New plastic, on the other hand, is cheap and easy to produce. The result is that plastic trash has few markets — a reality the public has not wanted to hear.

My town limits what plastics it does take in, that being the #1, #2, #5, and #7 plastics, and on top of that they can’t take any of those plastics if they are black in color as apparently the laser scanners used to determine the plastic type doesn’t work on black/dark brown plastics. Seeing the physical amount of plastic at our recycling center is mind boggling. About the only other recyclable material I see with that kind of volume is cardboard.

There is one plastic our town takes in that has a high recycling percentage, that being #6, also known as polystyrene or Styrofoam. Our town processes it on-site, reducing it from the solid foam we know to ‘ingots’ that are as hard as rock. The processing heats up the polystyrene and removes all of the air. The ingots are stacked on pallets and picked up once there are enough for a full truckload. Our town actually makes money from this operation. Our town also takes in polystyrene from a number of other towns in the state as it is the only one recycling polystyrene. So we make money from other towns’ Styrofoam as well.
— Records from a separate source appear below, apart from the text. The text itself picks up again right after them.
Simulation summary

We ran RS-DDH on Mg2ZnCdTe4 in Pm and found that its calculated band gap is 2.56 eV.
When zinc indium gallium selenide (ZnInGaSe4) in I-4 is calculated with PBEsol (remark: doubtful), the static dielectric constant is 11.6.
We ran HSE06 on TaNbTiN3 in Amm2 (on the lattice of TaNbVN3) and found that its density of states within about 0.2 eV of the Fermi level is 0.351 states/eV per atom.
We ran GAM on strontium calcium ruthenium phosphide (SrCaRu2P2) in Imma and found that its volume is 22.5 Å³/atom.
When the Y-Hf-Cu compound YHfCu2 in P4/mmm is calculated with r²SCAN+SOC, the formation energy is -0.16 eV/atom.
When niobium germanide (NbGe) in P63/mmc is calculated with rSCAN, the formation energy is -0.12 eV/atom.
We ran r2SCAN on In5Al2As4P3 in R3m (remark: without LO-TO splitting) and found that its highest zone-center phonon is 435 cm-1.
When lanthanum yttrium oxide (LaYO4) in P1 (+4.5% (010) biaxial strain) is calculated with r²SCAN+rVV10, the energy relative to the unstrained cell is 31.20 meV/atom and the mean in-plane stress, positive in tension is 7.393 GPa.
We ran r2SCAN on chalcopyrite ZnSnSb2 and found that its formation energy is -0.11 eV/atom.
When LiNO3 in R-3c is calculated with evGW0@PBEsol, the calculated smallest direct gap is 8.135 eV.
We ran r2SCAN on Cd2SnPbGe2P2As2 in P1 (-0.8% (100) biaxial strain) and found that its lowest optical phonon at the zone centre (negative if imaginary) is 36.26 cm⁻¹.
We ran r2SCAN on TlYTe2 in R3m and found that its electron effective mass is 0.48 m_e.
We ran MVS on MoSi2-type Ti2Pd in I4/mmm and found that its density of states within about 0.2 eV of the Fermi level is 0.603 states/eV per atom and its mean Fermi velocity is 4.359 10⁵ m/s.
We ran r2SCAN on rubidium zirconium bromide (Rb2ZrBr6) in I4/m and found that its lowest optical phonon at the zone centre (negative if imaginary) is 16.74 cm⁻¹, its mean electronic relative permittivity is 3.230, its long-wavelength refractive index (mean over directions) is 1.797 and its birefringence (extraordinary less ordinary index) is -0.005.
When MgPbGeO4 in Pmc21 (on the lattice of CdPbGeO4) is calculated with PBEsol, the density of states within about 0.4 eV of the Fermi level is 0.121 states/eV per atom.
When the Ca-Mg-Sc-In compound CaMgSc4In6 in C2/m is calculated with optB88-vdW, the density of states within about 0.4 eV of the Fermi level is 0.722 states/eV per atom.
When AgGa3P2Se2 in P-4m2 is calculated with PET-OMAD-S (machine-learned potential), the elastic constant C44 is 35.83 GPa, the Poisson's ratio (Hill average) is 0.307, the longitudinal speed of sound in a polycrystal is 4.598 km/s, the transverse speed of sound in a polycrystal is 2.428 km/s and the elastic Debye temperature is 287.8 K.
We ran PET-OMat-S (machine-learned potential) on Ba2TiGeO6 in Fm-3m and found that its shear modulus (Hill average) is 99.07 GPa, its Young's modulus (Hill average) is 245.5 GPa, its elastic constant C11 is 248.4 GPa, its elastic constant C12 is 110.8 GPa, its elastic constant C44 is 126.5 GPa and its Poisson's ratio (Hill average) is 0.239.
When the Lu-Cu-In compound LuCu2In in Fm-3m (at the lattice parameters of LuAu2In) is calculated with HSE06, the calculated band gap is 0.00 eV.
When the Ca-Rh-Zn compound CaRhZn in Imma is calculated with PET-OMAD-S (machine-learned potential), the shear modulus (Hill average) is 35.71 GPa, the Young's modulus (Hill average) is 94.99 GPa, the Poisson's ratio (Hill average) is 0.330, the longitudinal speed of sound in a polycrystal is 4.621 km/s, the transverse speed of sound in a polycrystal is 2.329 km/s and the elastic Debye temperature is 299.4 K.
When Ga5AlP4Bi2 in Pmm2 is calculated with N12, the volume is 23.3 Å³/atom.
We ran HSE06 on the Mo-Ni-Zn compound MoNi6Zn in P4/mmm (at the lattice parameters of MoPd6Zn) and found that its lowest optical phonon at the zone centre (negative if imaginary) is -35.60 cm⁻¹.
When barium strontium tungsten oxide (BaSr2W2O9) in R3m is calculated with PBEsol, the mean electronic relative permittivity is 4.921, the long-wavelength refractive index (mean over directions) is 2.218 and the birefringence (extraordinary less ordinary index) is -0.131.
When Zr2SiAsTe2 in P-4m2 (at the lattice parameters of Zr2GeAsTe2) is calculated with r²SCAN+D3(BJ), the lowest optical phonon at the zone centre (negative if imaginary) is 94.63 cm⁻¹.
We ran r2SCAN on Cd2HgSe3 in Cmc21 and found that its lowest optical phonon at the zone centre (negative if imaginary) is 24.15 cm⁻¹, its mean lattice thermal conductivity at 300 K is 1.169 W/(m K) and its mean lattice thermal conductivity at 300 K with a single isotope of each element is 1.174 W/(m K).
We ran PET-OMat-S (machine-learned potential) on CsNa2Au3 in P4/mmm (remark: without LO-TO splitting) and found that its highest zone-center phonon is 178 cm-1.
We ran PBEsol on titanium tin oxide (Ti2Sn2O7) in C2/m and found that its hole mass (harmonic mean over directions) is 0.289 m_e, its shear modulus (Hill average) is 40.38 GPa, its Young's modulus (Hill average) is 106.2 GPa, its Poisson's ratio (Hill average) is 0.315 and its longitudinal speed of sound in a polycrystal is 5.656 km/s.
We ran HSE06 on the Zr-Cu-In compound ZrCuIn in P63mc and found that its lowest optical phonon at the zone centre (negative if imaginary) is 104.3 cm⁻¹.
Experiment gives VMn2Ga (L2_1, Fm-3m) a saturation moment per atom of 0.415 μB. We ran LDA on the V-Mn-Ga compound VMn2Ga in I4/mmm (remark: doubtful) and found that its magnetic moment is 0.49 μB/atom.
When palladium silver telluride (Pd5AgTe) in P4/mmm is calculated with PET-OMat-S (machine-learned potential), the lowest optical phonon at the zone centre (negative if imaginary) is 84.40 cm⁻¹.
When Te4O9 in R-3 is calculated with rVV10, the formation energy is -1.06 eV/atom.
When the Nb-Ni compound NbNi2 in I4/mmm is calculated with MACE-MPA-0 (machine-learned potential), the elastic constant C44 is 99.65 GPa and the Poisson's ratio (Hill average) is 0.325.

Do we make anything from the other plastics collected at our recycling center? Yes, but not a lot. At least we haven’t had to pay to have the plastic hauled away. At least not yet. But that could change.

If the percentage of plastics actually being recycled keeps shrinking, then where does all that plastic actually go? Around here it likely ends up at our local trash-to-energy incinerator, burned to generate electricity.

What percentage of the #1, #2, #5, and #7 plastics our town collects are actually recycled? At the moment I have no idea. I have a feeling the answer to that will not be easy to determine, but if it is anything like that mentioned in the NPR piece then it’s less than 10%. The rest is incinerated to make electricity. That also means it is more expensive for that plastic to be collected rather than to be put into the regular trash and then burned like the rest of our trash in the trash-to-energy plant.

What about the rest of the recyclables like paper, cardboard, aluminum cans, and glass? Our town does pretty well with those materials, with one of them, glass, being recycled locally. This came about because the last glass recycling facility in the Northeast closed its doors years ago and glass became nothing more than trash. However, our town still collects it and crushes/grinds it to create gravel-like pieces of glass to be used as fill and aggregate for construction and road maintenance, saving the town a lot of money in gravel costs.

It is well past time for all of us to take another look at our preconceptions about recycling, and specifically plastic, to determine if it is worth the time, effort, or money to recycle plastic. If the numbers in the NPR piece are correct then it is a money losing proposition and does not help the environment as has been claimed. It might be time to admit recycling plastics doesn’t work and stop wasting time and money pretending that it does.